Adaptive Learning in Continuous Games: Optimal Regret Bounds and Convergence to Nash Equilibrium
Yu-Guan Hsieh , Kimon Antonakopoulos , Panayotis Mertikopoulos
Session: Online Learning, Game Theory 2 (A)
Session Chair: Vidya K Muthukumar
Poster: Poster Session 2
Abstract:
In game-theoretic learning, several agents are learning simultaneously following their individual interests, so the environment is non-stationary from each player’s perspective. In these circumstances, the performance of a learning algorithm is often measured by its regret. However, no-regret algorithms are not all created equal in terms of game-theoretic guarantees: depending on how they are tuned, some of them may drive the system to an equilibrium, while others could produce cyclic, chaotic, or otherwise divergent trajectories.

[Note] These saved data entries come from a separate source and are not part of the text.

Calculated properties

Formula	System	Method	Remark	Result
OH-terminated amorphous SiO2 (4.1 OH nm⁻²)	reaction O-H* + WCl5 → O-WCl4* + HCl at a full inhibitor layer of bis(dimethylamino)dimethylsilane (bound by SiMe2(NMe2)2 + H* → SiC4H12N* + C2H7N; 2.1 per nm²), less one molecule per cell,, 1.45 nm² supercell, gas pressure 10 Pa	transition-state theory on rev-vdW-DF2//r2SCAN+rVV10	not checked against measurements; one patch of a glass that a learned potential made; the reference layer relaxed to a lower form; the slab has a lower form; with estimated vibrations	Arrhenius activation energy of the surface reaction starting from the adsorbed state at 400 °C 1.04 eV; log10 k_fwd (k_fwd in s⁻¹, adsorbed reactant) at 400 °C 5.4; decadic logarithm of the reverse reaction rate constant, k in s⁻¹, at 400 °C 9.3; log10 of the reactive uptake coefficient at 400 °C -6.5
clean W(110) surface	reaction ZrCp(NMe2)3 → C11H22N3Zr* + H* (by C-H scission; ZrCp(NMe2)3 = (cyclopentadienyl)tris(dimethylamido)zirconium) at a full inhibitor layer of aniline (bound by aniline → C6H6N* + ½ H2; 2.0 per nm²), less one molecule per cell,, 1.48 nm² supercell, gas pressure 10 Pa	transition-state theory on rev-vdW-DF2//r2SCAN+rVV10	not checked against measurements; with estimated vibrations	Arrhenius activation energy of the surface reaction starting from the adsorbed state at 250 °C 0.26 eV; log10 k_fwd (k_fwd in s⁻¹, adsorbed reactant) at 250 °C 10.6; decadic logarithm of the reverse reaction rate constant, k in s⁻¹, at 250 °C 1.8; log10 of the reactive uptake coefficient at 250 °C -0.9
a-Si3N4 with an areal density of 4.3 per nm² for NH2 and 4.3 per nm² for NH	reaction N-H* + HfCp(NMe2)3 → N-Hf(C5H5)(NMe2)2* + HNMe2 (HfCp(NMe2)3 = (cyclopentadienyl)tris(dimethylamido)hafnium) at a full inhibitor layer of benzotriazole (bound by benzotriazole + NH2* → C6H4N3* + NH3; 3.4 per nm²), less one molecule per cell,, 1.16 nm² supercell, gas pressure 10 Pa	transition-state theory on HSE06-D3(BJ)//r2SCAN+rVV10	not checked against measurements; its edge-sharing tetrahedra may be unusually reactive; one patch of a glass that a learned potential made; the slab has a lower form; with estimated vibrations	Arrhenius activation energy of the surface reaction starting from the adsorbed state at 250 °C 1.68 eV; log10 k_fwd (k_fwd in s⁻¹, adsorbed reactant) at 250 °C -7.2; decadic logarithm of the reverse reaction rate constant, k in s⁻¹, at 250 °C 10.1; log10 of the reactive uptake coefficient at 250 °C -17.7
clean Ru(0001) surface	reaction RuO4 → RuO3* + O* at a full inhibitor layer of N,N-dimethylaniline (bound by PhNMe2 → C8H10N* + ½ H2; 1.9 per nm²), 1.57 nm² supercell, gas pressure 10 Pa	transition-state theory on r2SCAN+rVV10	not checked against measurements; from a constrained structure, not a true saddle; other bonds change too; the inhibitors move aside, over an unknown barrier; with estimated vibrations	Arrhenius activation energy of the surface reaction starting from the adsorbed state at 250 °C 0.07 eV; log10 of the attempt frequency for reaction from the adsorbed state in s⁻¹ at 250 °C 13.2; log10 k_fwd (k_fwd in s⁻¹, adsorbed reactant) at 250 °C 12.5; decadic logarithm of the reverse reaction rate constant, k in s⁻¹, at 250 °C -1.2; log10 of the reactive uptake coefficient at 250 °C 0.0
amorphous Al2O3 with 7.2 OH per nm²	reaction O-H* + Mo(NtBu)2(NMe2)2 → O-Mo(NtBu)2(NMe2)* + HNMe2 (Mo(NtBu)2(NMe2)2 = bis(tert-butylimido)bis(dimethylamido)molybdenum) at a full inhibitor layer of bis(dimethylamino)dimethylsilane (bound by SiMe2(NMe2)2 + H* → SiC4H12N* + C2H7N; 1.8 per nm²), 1.11 nm² cell, gas at 10 Pa	transition-state theory on rev-vdW-DF2//r2SCAN+rVV10	not checked against measurements; an unconfirmed saddle; crowded by its periodic images; one patch of a glass that a learned potential made; the slab has a lower form; with estimated vibrations	Arrhenius activation energy of the surface reaction starting from the adsorbed state at 250 °C 1.29 eV; log10 k_fwd (k_fwd in s⁻¹, adsorbed reactant) at 250 °C -3.0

To account for this, we propose a range of no-regrets policies based on optimistic mirror descent, with the following desirable properties: i) they do not require any prior tuning or knowledge of the game; ii) they all achieve O(√T) regret against arbitrary, adversarial opponents; iii) they converge to the best response against convergent opponents; and, if employed by all players, iv) they guarantee O(1) social regret; and v) the induced sequence of play converges to Nash equilibrium while guaranteeing O(1) individual regret in all variationally stable games (a class of games that includes all monotone and convex-concave zero-sum games).